How Thirst Gave Me Perspective On What Matters Most


Andrew Clair

Withered trees surrounded parts of the trail, giving much needed protection from the intense rays of desert sun.

Andrew Clair, Assistant Editor

Smoke drifted in from wildfires farther south, graying out the otherwise beautiful sunset, coating the sky above me while strangling my lungs with each breath. As I desperately strode for the freshwater that I eventually would find babbling from a hillside spring, I began to realize that much of the struggle I experienced previously, back home, had been manufactured by school or the expectations I “needed” to live up to, whereas the thirst I felt now struck me as starkly real. Much of the 400 mile Oregon section of the Pacific Crest Trail had been desert, and I commonly found myself with no water source for up to 10 miles; sometimes 20 miles in particularly dry areas where the fauna was long shriveled into nothing. 

I had failed to ration my water properly, and came to regret it more with each passing moment.

Smoke nestled into the valley, coating the sky and lungs of each hiker traveling though. (Andrew Clair)

Though my boundless daydreams of water were often comforting and sweet, they increasingly left me disappointed when confronted with the reality that there is, in fact, no oasis, real or imaginary, in sight. Consequently, my skin was dry and hot to the touch, and my insides felt like a burning flask long emptied of any substance, yearning for the satiating relief of water. 

In an ironic twist, even with 21st-century technology at my fingertips connected directly to a satellite allowing me to communicate with nearly anyone anywhere in the world, water, the most basic, necessary, and inexpensive commodity, was painfully far from reach. Like clockwork I reached for my phone, for what must have been the seventh time that mile, and gave another peek at the distance so innocently placed near the water drop icon, symbolizing the next source to filter water…

12 miles further.

Despite the intense desire to reach my destination and relieve the overwhelming ache that swelled in the pit of my stomach, I found myself drawn to the soft beds of grass that hadn’t quite been eradicated by the wildfires years before, sparsely scattered across the landscape, poking out from the otherwise desolate trail. The trees, though far and few between, and often looking as wilted as the scenery itself, still provided a modicum of comforting shade.

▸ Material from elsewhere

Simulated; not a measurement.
{"formula": "Li2NpMo2O10", "space_group": "P-1", "property": "Mössbauer parameters", "of": {"nucleus": "237Np"}, "method": {"name": "r²SCAN", "program": "dft", "known_error": "In our tests its isomer shifts missed 6 measured ones by 6 mm/s on average, of a range of 92."}, "notes": ["The parameters are for atoms at rest. They are calculated with harder PAW data than usual. Velocities are for the γ ray of 59.54 keV. They are calculated without the U, on the structure and in the magnetic order that r²SCAN+U gave. The coupling is eQVzz, for the ground level's tabulated quadrupole moment Q of +3886 mb (Stone, IAEA, INDC(NDS)-0833, 2021).", "The isomer shift is against NpAl₂, from the density at the nucleus by a straight line that is fitted to the measured shifts of 6 sites. So few sites, of which only one is in a metal, make the known error itself unsure. The one of Np(VI) was missed by 16 mm/s when it was left out of the fit. We haven't compared this nucleus's calculated couplings with measured ones.", "Spin–orbit coupling is left out, which can move the gradients at and beside Np. In our tests it moved some heavy elements' by next to nothing, and Bi's in Bi₂Se₃ by over half.", "The gradients are those of the magnetic state, whose order, uneven filling of the orbitals or slight distortion can give a site a gradient or an asymmetry that the structure's symmetry forbids.", "The remaining notes are on the crystal's structure and ground state.", "The ground state's moments on neptunium are the spins alone, without the orbital moments that spin–orbit coupling brings. The real moments on neptunium, and their order, may be quite different, or they may vanish.", "With spin–orbit coupling a gap in r²SCAN+U is usually too narrow, so it needn't be nearer the real one than the gap without.", "r²SCAN+U can choose the wrong magnetic order, or give one to a crystal that really has none."], "caution": "The crystal's structure or ground state is in some doubt; see the notes after the results.", "values": {"sites": {"Np": {"isomer_shift_mm_per_s": -52, "quadrupole_coupling_mm_per_s": null}}}, "structure": {"cell": {"a": 5.374, "b": 5.769, "c": 8.237, "alpha": 107.82, "beta": 100.82, "gamma": 104.45}, "sites": [["Li", "2i", 0.4748, 0.2148, 0.4281], ["Np", "1a", 0, 0, 0], ["Mo", "2i", 0.0819, 0.3459, 0.696], ["O", "2i", 0.0193, 0.6245, 0.8237], ["O", "2i", 0.2116, 0.207, 0.8462], ["O", "2i", 0.2209, 0.8754, 0.4558], ["O", "2i", 0.3066, 0.4359, 0.5807], ["O", "2i", 0.3067, 0.0555, 0.1561]], "relaxed_in": "r²SCAN+U (U = 1 eV on Np and 2.7 eV on Mo)", "starting_structure": "a guess, made by putting other elements into another crystal's structure, and relaxing or resizing it with learned potentials"}, "ground_state": {"method": "r²SCAN+U", "program": "dft", "energy_above_hull_meV_per_atom": 0, "magnetic_order": "ferromagnetic", "kind_of_order_is_decided_in_this_method": false}, "notes_on_the_results": {"notes": ["At Np the calculation gives a quadrupole coupling eQVzz of +211.39 mm/s, from Vzz = +108 towards a neighbouring O and η = 0.06, with Vzz in 10²¹ V/m².", "No quadrupole coupling is given as a value, since the f shell may be partly filled, and this calculation can't be relied on for which of its orbitals are filled.", "No hyperfine field is given, since at Np it usually comes mostly from the 5f electrons' orbital moment, which needs spin–orbit coupling.", "The remaining notes are on the crystal's structure and ground state.", "The magnetic order is undecided, since the lowest states are too close to rank with confidence.", "The gap depends on the order: in r²SCAN+U and on the same k-points, another state, with opposed spins and no net moment, has a gap that is 0.09 eV wider.", "The electrons with a U may settle in several states, and this is the lowest that a search found in this cell."]}, "run_times": {"this_property": ["r²SCAN single point, 2 runs (15 atoms, spin-polarised): 9 s (60 k-points) and 50 s (192 k-points) on 16 vCPUs.", "r²SCAN single point with electric field gradients (15 atoms, 192 k-points, spin-polarised, 800 eV cutoff): 91 s on 16 vCPUs (Intel Xeon).", "Together these used 40 vCPU-minutes."]}}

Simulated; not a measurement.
{"series": "A vacancy on Zn's site in different crystals, at a charge of −2, as a scatterer of heat", "what_changes": "the host, in order of its own conductivity", "about": "These values are gathered from the members' own records, and the series may have further members that aren't given here. A pair of members is compared in the methods that have both. The methods disagree on it if two put it in opposite orders, each by more than any stated margin, and it's otherwise too close to tell if one is within that margin. Signs are counted likewise. A percentage is null where the mean size is within the margin. Agreement between methods doesn't show that they're right.", "quantities": [{"quantity": "the thermal resistivity that 1e20 defects per cm³ add at 300 K, in m K/kW", "methods_and_checks": ["Each value is from VASP's force constants in that method, our T-matrix for one defect, and phono3py's Boltzmann equation. HSE06 and PBEsol take part of their force constants from r²SCAN, so the three aren't independent. Scattering by free carriers is left out, and for dopants that give them the measured added resistivity is typically four times r²SCAN's. For other impurities r²SCAN's is typically off by a factor of 1.6, either way. Both missed our pass mark of 1.5. Defects nearly always lower the conductivity, so the tally of signs says little here."], "members": [{"member": "ordered InGaZnO4", "r²SCAN": 13.6, "HSE06": 13.4, "PBEsol": 14.4}, {"member": "ZnO", "note": "It's rough in every method, for a reason that its own record gives.", "r²SCAN": 23.5, "HSE06": 20.1, "PBEsol": 25.2}], "agreement": {"all methods": {"on_each_member's_sign": {"agree": 2, "disagree": 0}, "on_each_pair's_order": {"agree": 1, "disagree": 0}}, "HSE06 against r²SCAN": {"on_each_member's_sign": {"agree": 2, "disagree": 0}, "on_each_pair's_order": {"agree": 1, "disagree": 0}, "mean_difference": -1.8, "mean_absolute_difference_as_percent_of_the_mean_size": 9.7, "mean_absolute_difference_in_changes_between_members_as_percent_of_their_mean_size": 32.3}, "PBEsol against r²SCAN": {"on_each_member's_sign": {"agree": 2, "disagree": 0}, "on_each_pair's_order": {"agree": 1, "disagree": 0}, "mean_difference": 1.25, "mean_absolute_difference_as_percent_of_the_mean_size": 6.7, "mean_absolute_difference_in_changes_between_members_as_percent_of_their_mean_size": 9.1}}}, {"quantity": "the fall in the conductivity, as a mean over directions, at 300 K with 1e20 defects per cm³, in per cent", "methods_and_checks": ["Each value is from VASP's force constants in that method, our T-matrix for one defect, and phono3py's Boltzmann equation. HSE06 and PBEsol take part of their force constants from r²SCAN, so the three aren't independent. Scattering by free carriers is left out, and for dopants that give them the measured added resistivity is typically four times r²SCAN's. For other impurities r²SCAN's is typically off by a factor of 1.6, either way. Both missed our pass mark of 1.5. Defects nearly always lower the conductivity, so the tally of signs says little here."], "members": [{"member": "ordered InGaZnO4", "r²SCAN": 25.3, "HSE06": 25.4, "PBEsol": 25.0}, {"member": "ZnO", "note": "It's rough in every method, for a reason that its own record gives.", "r²SCAN": 53.1, "HSE06": 52.2, "PBEsol": 53.9}], "agreement": {"margin": 1.0, "all methods": {"on_each_member's_sign": {"agree": 2, "disagree": 0}, "on_each_pair's_order": {"agree": 1, "disagree": 0}}, "HSE06 against r²SCAN": {"on_each_member's_sign": {"agree": 2, "disagree": 0}, "on_each_pair's_order": {"agree": 1, "disagree": 0}, "mean_difference": -0.4, "mean_absolute_difference_as_percent_of_the_mean_size": 1.3, "mean_absolute_difference_in_changes_between_members_as_percent_of_their_mean_size": 3.6}, "PBEsol against r²SCAN": {"on_each_member's_sign": {"agree": 2, "disagree": 0}, "on_each_pair's_order": {"agree": 1, "disagree": 0}, "mean_difference": 0.25, "mean_absolute_difference_as_percent_of_the_mean_size": 1.4, "mean_absolute_difference_in_changes_between_members_as_percent_of_their_mean_size": 4.0}}}]}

Scree stretched across the landscape for miles, baking in the summer heat. (Andrew Clair)

Commonly this conflict occurred; on one hand, I knew slowly reclining into my backpack and resting in the shade would provide a moment of relief from the sun, and on the other hand, surrendering to the trail would only diffuse the momentum I needed to reach my destination. I chose temptation.

Separated from civilization for nearly three weeks, I found ordeals on the trail, though not as drastic as this, consistently revealing the power of the raw perspective we find in struggle, connection with others, and the pursuit of the passions we have regardless of profit or praise.

I was completely alone; my sweaty hands gripping the trekking poles with every step, my feet bruised and battered from the relentless days I had to endure, my eyes readily fixed on the craggy trails leading off into oblivion, and most importantly my existence only perceived by my own mind and heart, completely distanced from the ideals of success American culture is so foundationally based upon.

This disconnection from society was the cornerstone of my growth. Where I once chased the approval of my teachers to obtain the highest grade, I now simply did what was necessary to keep hiking to the next mound of sand or the next windy crest. I find my peers often treating that one missing homework assignment or that C test grade as if it were the missing water from their trail. Luckily, it never is.

Here in this untamed wilderness I found myself slowly coming to the terrifying realization that the things we value so much — our social status, our material wealth, the grades we get, or the titles we have — all pale in comparison to the mighty mountains that towered above me with their icy peaks and tranquil glacial streams. Ironically it was there in the desert, and in so many other places where I craved water, food, and social interaction, that I found what I believe American society to be desperately thirsting for.